From acquaintances, whether French tax law has affected speculation is unknown. However, I can assure you that property, particularly in Paris is ridiculously expensive by any measure.

jesse Says:
August 13th, 2010 at 9:40 am

If you are an investor there are other taxes in Canada.

August 13th, 2010 at 10:14 am

I get that but if you are not an investor don’t you think it’s still a little rich tax wise? The real question is whether it has acted as a deterrent to extreme market fluctuations?

John1 Says:
August 13th, 2010 at 2:04 pm

Begs the question – do the French get a tax break if their property depreciates in value?

August 13th, 2010 at 2:56 pm

I presume if it falls below predermined levels the tax is reduced but, I’m quite certain there no government benefit to the home owner if the market tumbles.
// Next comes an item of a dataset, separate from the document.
forward rate per second at 200, 300 and 400 °C": {"ωB97M-V": [-13.9, -9.4, -6.3], "PBE0-D3(BJ)": [-14.8, -10.2, -6.9], "r²SCAN-D4": [-15.2, -10.5, -7.2], "ωB97M(2)": [-14.9, -10.2, -7.0], "CCSD(T)": [-14.4, -9.8, -6.7]}}}}, "simulated_growth": {"about": "Simulated every 25 °C. Growth is the metal's atoms a nm² in the last cycle, and counts from 0.15. It's unlimited, as in chemical vapour deposition, if it's over 30 or if a dose of the precursor by itself still deposits over a quarter as much after 200 to 1,600 s of it, on the shared steps, which lack any traps that this cycle's add. That deposit may then still be changing, by tenfold or more. What one reactant deposits otherwise is named at about that share, and etching is a net loss of the metal. Such rates assume an endless supply of gas. Self-limited growth needn't be saturated, since the cycle may clear the residues that stop a reactant by itself: in one such cycle, a tenfold dose of Al(CH3)3 gave 2 to 7 times as much Al at 300 to 500 °C. A window is where growth is self-limited, the metal's share of the deposit is within 9 at.% of the film's, the precursor doesn't go on depositing with its residues, and no foreign solid is named. One is named only if it's favoured at the end of every dose (in unlimited growth, of the precursor's), among the elements and the incomplete set of compounds, nearly all binary, that were calculated. The face also has to hold over one atom a nm² of each of its foreign elements, even if only in whole ligands, so a solid may be favoured within a window too. Of several, the one that gains most for each of its atoms is named, though another may be more stable. That test can rest on a trace of adatoms, whose chemical potential is numerically unsure by 0.3 eV or more, and which may be far too few for that solid to grow. All four functionals put every checked deposition from a halide, a carbonyl or RuO4 too far uphill, by about half of its enthalpy's mean size, so a lack of growth, or etching, may be false even where they agree.", "doubt": "SiO or WOCl3 leaves as fast as its vapour pressure in the model allows at 550 to 625 °C in rev-vdW-DF2; 150 and 550 to 650 °C in optB88-vdW; 425 to 450 °C in RPBE. That rate is an upper bound, and the pressure can be several powers of ten off, so any etching, onset or end of growth there is unsure. Near or below the simulated amounts of O* and Si*, DFT's layers rebuild the face or react, so their saturation is unsure, and a real face may go on reacting.", "rev-vdW-DF2": {"outcomes": {"50 to 550 °C": "no growth of WSi2, with solid SiO2 favoured", "575 °C": "self-limited growth, with solid SiO2 favoured", "600 to 650 °C": "etching; a dose converts or removes nearly all of the main solid within reach, so the amounts may depend on that assumed depth"}, "°C": [100, 150, 200, 250, 300, 350, 400], "W in a cycle": [0, 0.028, 0, 0, 0, 0, 0], "Si in a cycle": [0, -0.057, 0, 0, 0, 0, 0], "W from the precursor alone": [0.0053, 0, 0, 0, "etches all within reach", "etches all within reach", "etches all within reach"], "still_changing_in_the_last_cycle": "125 to 150 and 225 to 250 °C", "where_the_layer_swings_from_cycle_to_cycle_so_that_the_last_ones'_mean_is_given": "550 to 575 °C", "at_400_°C_where_the_cycles_give_no_growth": {"left_on_each_nm2": {"O*": 15, "Si*": 14, "SiO*": 0.56, "H*": 0.066}, "most_limiting_step": "The face is still slowly filling with O, of which the doses remove less than they bring."}}, "r²SCAN+rVV10": {"outcomes": {"50 to 650 °C": "no growth of WSi2, with solid SiO2 favoured"}, "°C": [100, 150, 200, 250, 300, 350, 400], "W in a cycle": [0, 0, 0, 0, 0, 0, 0], "Si in a cycle": [0, -0.0079, 0, 0.059, 0, 0, 0], "W from the precursor alone": [0, 0, 0, 0, 0, 0, -0.31], "still_changing_in_the_last_cycle": "150 to 175 and 250 to 300 °C", "at_400_°C_where_the_cycles_give_no_growth": {"left_on_each_nm2": {"O*": 16, "Si*": 6.3, "SiO*": 3.6, "H*": 0.26}}}, "optB88-vdW": {"outcomes": {"50 to 150 °C": "no growth of WSi2, with solid SiO2 favoured", "175 °C": "no growth of WSi2, with solid WCl2 favoured", "200 to 550 °C": "no growth of WSi2, with solid SiO2 favoured", "575 to 600 °C": "self-limited growth, with solid SiO2 favoured", "625 to 650 °C": "etching; a dose converts or removes nearly all of the main solid within reach, so the amounts may depend on that assumed depth"}, "°C": [100, 150, 200, 250, 300, 350, 400], "W in a cycle": [0, 0.046, 0, 0.035, 0, 0, 0], "Si in a cycle": [0, -0.11, 0, 0.071, 0, 0, 0], "W from the precursor alone": [0, 0.013, 0, 0, 0, "etches all within reach", "etches all within reach"], "still_changing_in_the_last_cycle": "125 to 175 and 250 to 275 °C", "where_the_layer_swings_from_cycle_to_cycle_so_that_the_last_ones'_mean_is_given": "550 to 600 °C", "at_400_°C_where_the_cycles_give_no_growth": {"left_on_each_nm2": {"O*": 15, "Si*": 11, "SiO*": 1.4, "H*": 0.11}}}, "RPBE": {"outcomes": {"50 to 400 °C": "no growth of WSi2, with solid SiO2 favoured", "425 °C": "self-limited growth, off the film's composition, with solid SiO2 favoured", "450 to 550 °C": "self-limited growth, off the film's composition", "575 to 600 °C": "self-limited growth, off the film's composition; a dose converts or removes nearly all of the main solid within reach, so the amounts may depend on that assumed depth", "625 to 650 °C": "self-limited growth; a dose converts or removes nearly all of the main solid within reach, so the amounts may depend on that assumed depth"}, "°C": [100, 150, 200, 250, 300, 350, 400], "W in a cycle": [0, 0, 0, 0, 0.024, 0.031, 0.051], "Si in a cycle": [0, 0, 0, -0.008, -0.032, 0.047, 0.28], "W from the precursor alone": [0, 0, 0, 0, 0.019, 0, -0.0063], "still_changing_in_the_last_cycle": "250 to 400 °C", "at_400_°C_where_the_cycles_give_no_growth": {"left_on_each_nm2": {"O*": 11, "H*": 0.39, "Cl*": 0.35}, "most_limiting_step": "The face is still slowly filling with O, of which the doses remove less than they bring."}}, "rev-vdW-DF2, if every adsorbate crowds every other": {"50 to 275 °C": "no growth of WSi2, with solid SiO2 favoured", "300 °C": "etching, with solid SiO2 favoured", "325 to 425 °C": "etching", "450 to 650 °C": "etching; a dose converts or removes nearly all of the main solid within reach, so the amounts may depend on that assumed depth"}, "rev-vdW-DF2, if a metal atom can join or leave the film with one halogen, as at a kink": {"50 to 550 °C": "no growth of WSi2, with solid SiO2 favoured", "575 °C": "self-limited growth, with solid SiO2 favoured", "600 to 650 °C": "etching; a dose converts or removes nearly all of the main solid within reach, so the amounts may depend on that assumed depth"}}, "one_simulated_cycle": {"about": "The mean of the last 30 of the 100 cycles, which swing, of rev-vdW-DF2's simulation at 575 °C, on each nm². Only the largest amounts are given.", "doses": [{"dose": "WOCl4", "gases_given_off_less_taken_up": {"SiCl2(g)": 1.1, "WOCl4(g)": -0.68, "WOCl3(g)": 0.2, "SiO(g)": 0.15}, "left_after_its_purge": {"O*": 13, "Si*": 11, "SiO*": 1.1}, "change_in_solids": {"WSi2(s)": 0.47}}, {"dose": "SiH4", "gases_given_off_less_taken_up": {"H2(g)": 5.0, "SiH4(g)": -2.5, "SiO(g)": 0.32}, "left_after_its_purge": {"O*": 13, "Si*": 13, "SiO*": 0.63}, "change_in_solids": {}}]}, "simulated_window_up_to_400_°C": {"rev-vdW-DF2": "none", "r²SCAN+rVV10": "none", "optB88-vdW": "none", "RPBE": "none", "agreement": "No functional has one.", "rev-vdW-DF2, if every adsorbate crowds every other": "none", "rev-vdW-DF2, if a metal atom can join or leave the film with one halogen, as at a kink": "none"}}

Maybe that has been invented in the US where you just walk away if it suits you.

John1 Says:
August 17th, 2010 at 4:07 pm

“Maybe that has been invented in the US where you just walk away if it suits you.”

In the US today, you don’t just walk away.. you live there for a few months until the bank gets a chance to process your foreclosure, then a more months later you walk away.. 😉

August 17th, 2010 at 4:20 pm

yes it is often better to keep someone in the house. empty it gets ripped apart and in short order has even less value to the bank.